How they finally won in Europe
City’s charge towards the title only really started in February, but the seeds of Champions League success were sown long before.
In the aftermath of last season’s semifinal defeat to Real Madrid in May 2022 — a tie City were leading until stoppage time in the second leg — Guardiola told his players to remember that their collapse in the Bernabeu had been put down to a lack of character and mental strength. He reminded them again before the second leg this season, telling them that as he watched the draw in his office at the City Football Academy, he had wished to get Real Madrid again because he “wanted it,” seeing the rematch as a chance to end the debate about the mentality of his group.
After playing out a 1-1 draw in the first leg of that semifinal in the Spanish capital, City destroyed the reigning champions of Europe 4-0 in one of the most devastating performances of the Guardiola era. Real Madrid were so lost that at one point Guardiola turned to Vinicius Junior as he stood on the touchline and asked, “Are you going to play?”
Vinicius didn’t have an answer. Neither did Madrid.
All season there have pictures of the Premier League trophy, FA Cup and Champions League trophy hung up around City’s training ground, above the caption “our goal.” In public, Guardiola played down the prospect of winning all three, at one stage calling the treble “impossible,” but in private he has encouraged his players to think about their chance to write themselves into the history books. After all, the only other English team to do it was United under Sir Alex Ferguson and that was nearly 25 years ago.

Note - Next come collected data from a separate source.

Relaxed point defects in CuLiP2S6 (P42/m)

Each is one defect in a periodic cell, named by the atoms that it adds and removes. Nearby atoms may have rearranged, and its site needn't be the most stable one. Unless it was free, the lattice is the bulk crystal's, which may come from another functional.

One S vacancy (Cu8Li8P16S47, charge -2), relaxed in r2SCAN:
79
Lattice="10.8556 0 0 0 10.8556 0 0 0 15.0997" pbc="T T T"
S 6.589 1.716 0.001
S 10.149 3.408 -0.001
S 4.155 3.679 0
S 1.12 7.08 0.002
S 6.556 7.081 0
S 4.275 9.221 0
S 9.728 9.248 -0.002
P 5.388 2.711 1.433
P 5.416 8.15 1.428
P 10.841 8.152 1.433
P 0.393 2.385 1.51
S 6.543 4.021 2.421
S 4.215 6.89 2.418
S 9.649 6.885 2.426
S 6.612 9.414 2.419
S 4.251 1.423 2.462
S 1.151 9.409 2.461
S 9.68 1.462 2.577
S 1.203 3.981 2.62
Li 8.174 2.776 3.716
Li 2.727 2.74 3.805
Cu 5.387 5.459 3.773
Cu 10.84 5.457 3.779
Li 2.702 8.168 3.769
Li 8.153 8.161 3.767
Cu 5.439 10.839 3.78
Cu 10.749 10.798 3.824
S 1.479 1.094 5.071
S 6.908 1.174 5.068
S 9.355 4.34 5.116
S 1.426 6.671 5.129
S 6.807 6.679 5.099
S 4.039 9.63 5.133
S 3.986 4.293 5.157
S 9.409 9.598 5.219
P 2.699 5.49 6.119
P 8.072 5.497 6.119
P 2.747 10.823 6.113
P 8.127 10.844 6.123
S 3.801 1.127 7.548
S 1.634 4.344 7.548
S 3.762 6.637 7.548
S 1.691 9.675 7.547
S 9.168 1.157 7.552
S 6.994 4.36 7.552
S 9.108 6.664 7.554
S 6.996 9.764 7.551
P 2.7 5.489 8.976
P 8.074 5.495 8.988
P 2.749 10.821 8.981
P 8.128 10.842 8.98
S 3.987 4.291 9.938
S 9.411 9.595 9.882
S 1.482 1.09 10.026
S 6.909 1.171 10.037
S 9.357 4.335 9.986
S 1.428 6.668 9.969
S 6.809 6.675 10.01
S 4.041 9.627 9.96
Li 2.73 2.739 11.291
Cu 5.377 5.458 11.328
Cu 10.84 5.454 11.322
Li 2.703 8.169 11.328
Li 8.153 8.163 11.336
Cu 5.431 10.838 11.319
Cu 10.752 10.797 11.274
Li 8.174 2.775 11.387
S 9.687 1.464 12.52
S 1.209 3.983 12.48
S 4.246 1.419 12.642
S 1.155 9.41 12.64
S 6.536 4.017 12.676
S 4.211 6.891 12.684
S 9.652 6.886 12.673
S 6.607 9.414 12.68
P 0.401 2.385 13.59
P 5.384 2.709 13.668
P 5.413 8.151 13.672
P 10.843 8.153 13.667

It culminated in a 1-0 win over Inter Milan in Istanbul on Saturday night. Perhaps fittingly, it was one of City’s most difficult games of a remarkable campaign, decided by a Rodri strike midway through the second half after City had weathered a surprising amount of pressure from their opponents. It was also the hardest-fought of City’s three trophies, and vindication for Guardiola after so many near-misses in Europe’s top competition since arriving in Manchester.
After celebrations on the Ataturk Stadium pitch for more than an hour, followed by cans of Heineken in the dressing room, the party moved to the rooftop bar of the Marriott. Some players, including Grealish, were still in their kits when they turned up, and when they did, they were introduced to waiting friends and family as “Manchester City, treble winners.” (The party continued all weekend as a large City contingent — led by Grealish, Stones, Foden and Haaland — flew to Ibiza for more fun prior to Monday’s parade in Manchester, with Grealish front and center there as well.)
After a season of ups and downs, problems and solutions, Guardiola’s impossible dream had come true.